Problem
While creating spark sql session, received following error message.
Environment
Steps to reproduce
Root Cause Analysis
While creating spark sql session, received following error message.
Exception: Java gateway process exited before sending its port number
Environment
- OS - RHEL 7
- Jupyter notebook
Steps to reproduce
- configure jupyter notebook
- Start Jupyter
- Access Jupyter webpage
- Run program in notebook like below
from pyspark import SparkContext, SparkConf
from pyspark.sql import SparkSession
- now click on "run"
Solution
Add following in .bashrc and restart jupyter notebook
#For jupyter notebook:
export PYSPARK_SUBMIT_ARGS="--master yarn-client pyspark-shell"
If you look at the code below
it says connection file is not being created in tmp directory. In my case issue was environment variable "PYSPARK_SUBMIT_ARGS" was not setup.

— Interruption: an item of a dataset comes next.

-0.01}}, {"dissociative ionisation": "e⁻ + HfCl2(NMe2) → HfCl2⁺ + NMe2 + 2 e⁻", "eV": {"ωB97M-V": 11.6, "PBE0-D3(BJ)": 11.51, "r²SCAN-D4": 11.5, "B2GP-PLYP-D3(BJ)": 11.68, "CCSD(T)": 11.72}, "agreement": "They agree on its sign, and span 0.22 eV (2% of ωB97M-V's).", "of_which_eV": {"zero-point": -0.11, "spin–orbit": 0.03}, "dissociation_energy_of_HfCl2(NMe2)⁺_into_these_in_ωB97M-V_eV": 4.8}, {"dissociative ionisation": "e⁻ + HfCl2(NMe2) → HfCl2 + NMe2⁺ + 2 e⁻", "eV": {"ωB97M-V": 12.76, "PBE0-D3(BJ)": 12.79, "r²SCAN-D4": 12.77, "B2GP-PLYP-D3(BJ)": 13.02, "CCSD(T)": 13.05}, "agreement": "They agree on its sign, and span 0.29 eV (2% of ωB97M-V's).", "of_which_eV": {"zero-point": -0.18, "spin–orbit": -0.01}, "dissociation_energy_of_HfCl2(NMe2)⁺_into_these_in_ωB97M-V_eV": 5.95}, {"dissociative attachment": "e⁻ + HfCl2(NMe2) → HfCl2⁻ + NMe2", "eV": {"ωB97M-V": 2.68, "PBE0-D3(BJ)": 2.82, "r²SCAN-D4": 2.92, "B2GP-PLYP-D3(BJ)": 2.86, "CCSD(T)": 2.76}, "agreement": "They agree on its sign, and span 0.24 eV (9% of ωB97M-V's).", "of_which_eV": {"zero-point": -0.13, "spin–orbit": -0.06}, "dissociation_energy_of_HfCl2(NMe2)⁻_into_these_in_ωB97M-V_eV": 3.53}, {"dissociative attachment": "e⁻ + HfCl2(NMe2) → HfCl2 + NMe2⁻", "eV": {"ωB97M-V": 3.47, "PBE0-D3(BJ)": 3.7, "r²SCAN-D4": 3.75, "B2GP-PLYP-D3(BJ)": 3.75, "CCSD(T)": 3.59}, "agreement": "They agree on its sign, and span 0.28 eV (8% of ωB97M-V's).", "of_which_eV": {"zero-point": -0.2, "spin–orbit": -0.01}, "dissociation_energy_of_HfCl2(NMe2)⁻_into_these_in_ωB97M-V_eV": 4.32}, {"ion pair": "e⁻ + HfCl2(NMe2) → HfCl2⁺ + NMe2⁻ + e⁻", "eV": {"ωB97M-V": 11.14, "PBE0-D3(BJ)": 11.11, "r²SCAN-D4": 11.1, "B2GP-PLYP-D3(BJ)": 11.22, "CCSD(T)": 11.21}, "agreement": "They agree on its sign, and span 0.12 eV (1% of ωB97M-V's).", "of_which_eV": {"zero-point": -0.19, "spin–orbit": 0.03}}]}], "notes": ["In ωB97M-V the lowest dissociative ionisation here is e⁻ + HfCl2(NMe2) → HfCl2⁺ + NMe2 + 2 e⁻, at 11.60 eV. It's the lowest in the other methods too.", "If NMe2⁺ forms as its isomer CH2=NHMe⁺, that channel needs only 9.70 eV in ωB97M-V, which is less than any given here.", "In ωB97M-V the lowest dissociative attachment here is e⁻ + HfCl2(NMe2) → HfCl(NMe2) + Cl⁻, at 1.58 eV. It's the lowest in the other methods too."]}, "structures": [{"species": "HfCl2(NMe2)", "spin": "doublet", "⟨S²⟩_in_ωB97M-V": 0.75, "in_ωB97X-D3(BJ)": {"parts": [{"part": "Hf", "count": 1, "Hirshfeld_charge_e": 0.56, "Hirshfeld_spin": 0.94}, {"part": "Cl", "count": 2, "distances_Å": {"Hf–Cl": 2.355}, "Hirshfeld_charge_e": -0.23, "Hirshfeld_spin": 0.02}, {"part": "NMe2", "count": 1, "distances_Å": {"Hf–N": 1.992}, "Hirshfeld_charge_e": -0.11, "Hirshfeld_spin": 0.02}], "angles_degrees": {"Cl–Hf–Cl": [128], "Cl–Hf–N": [116]}, "zero_point_energy_eV": 2.292, "atoms_Å": "Hf 0.000 0.000 0.000; Cl -1.267 -1.909 0.543; Cl -0.736 2.234 -0.120; C 2.542 -1.627 -0.418; N 1.926 -0.309 -0.407; C 2.862 0.759 -0.722; H 1.806 -2.399 -0.177; H 2.962 -1.856 -1.405; H 3.351 -1.690 0.320; H 3.294 0.621 -1.722; H 2.361 1.730 -0.703; H 3.684 0.788 0.004"}}, {"species": "HfCl2(NMe2)⁺", "spin": "singlet", "spins_relaxed": ["singlet", "triplet"], "starts_relaxed": {"by the learned potential": 44, "by DFT": 4}, "in_ωB97X-D3(BJ)": {"parts": [{"part": "Hf", "count": 1, "Hirshfeld_charge_e": 1.05}, {"part": "Cl", "count": 2, "distances_Å": {"Hf–Cl": 2.288}, "Hirshfeld_charge_e": -0.08}, {"part": "NMe2", "count": 1, "distances_Å": {"Hf–N": 1.937}, "Hirshfeld_charge_e": 0.11}], "angles_degrees": {"Cl–Hf–Cl": [117], "Cl–Hf–N": [111]}, "zero_point_energy_eV": 2.319, "atoms_Å": "Hf 0.000 0.000 0.000; Cl -1.311 -1.858 -0.250; Cl -0.827 1.976 -0.803; C 2.383 -1.662 -0.772; N 1.806 -0.317 -0.627; C 2.694 0.746 -1.117; H 1.695 -2.426 -0.404; H 2.594 -1.865 -1.825; H 3.314 -1.726 -0.203; H 2.911 0.592 -2.177; H 2.231 1.728 -0.998; H 3.632 0.731 -0.555"}}, {"species": "HfCl2(NMe2)⁻", "spin": "singlet", "spins_relaxed": ["singlet", "triplet"], "starts_relaxed": {"by the learned potential": 44, "by DFT": 5}, "in_ωB97X-D3(BJ)": {"parts": [{"part": "Hf", "count": 1, "Hirshfeld_charge_e": 0.04}, {"part": "Cl", "count": 2, "distances_Å": {"Hf–Cl": 2.409}, "Hirshfeld_charge_e": -0.35}, {"part": "NMe2", "count": 1, "distances_Å": {"Hf–N": 2.035}, "Hirshfeld_charge_e": -0.33}], "angles_degrees": {"Cl–Hf–Cl": [141], "Cl–Hf–N": [109, 110]}, "zero_point_energy_eV": 2.256, "atoms_Å": "Hf 0.000 0.000 0.000; Cl 1.303 0.626 -1.926; Cl 0.152 -1.334 2.000; C -2.039 2.188 -0.705; N -1.823 0.898 -0.097; C -3.031 0.311 0.429; H -2.455 2.916 0.011; H -1.094 2.596 -1.076; H -2.737 2.124 -1.557; H -2.818 -0.669 0.867; H -3.480 0.942 1.216; H -3.793 0.166 -0.354"}}], "notes_on_the_results": {"doubts": ["In the reference determinant of CCSD(T), HfCl2 is a mixture of spins (⟨S²⟩ is 0.51, against 0.00 for a pure singlet), which makes CCSD(T) and B2GP-PLYP-D3(BJ) less sure.",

This caused to not to create "proc"
submit_args = os.environ.get("PYSPARK_SUBMIT_ARGS", "pyspark-shell")
...
command = command + shlex.split(submit_args)
...
proc = Popen(command, **popen_kwargs)
...
# Wait for the file to appear, or for the process to exit, whichever happens first.
while not proc.poll() and not os.path.isfile(conn_info_file):
time.sleep(0.1)
if not os.path.isfile(conn_info_file):
raise Exception("Java gateway process exited before sending its port number")
...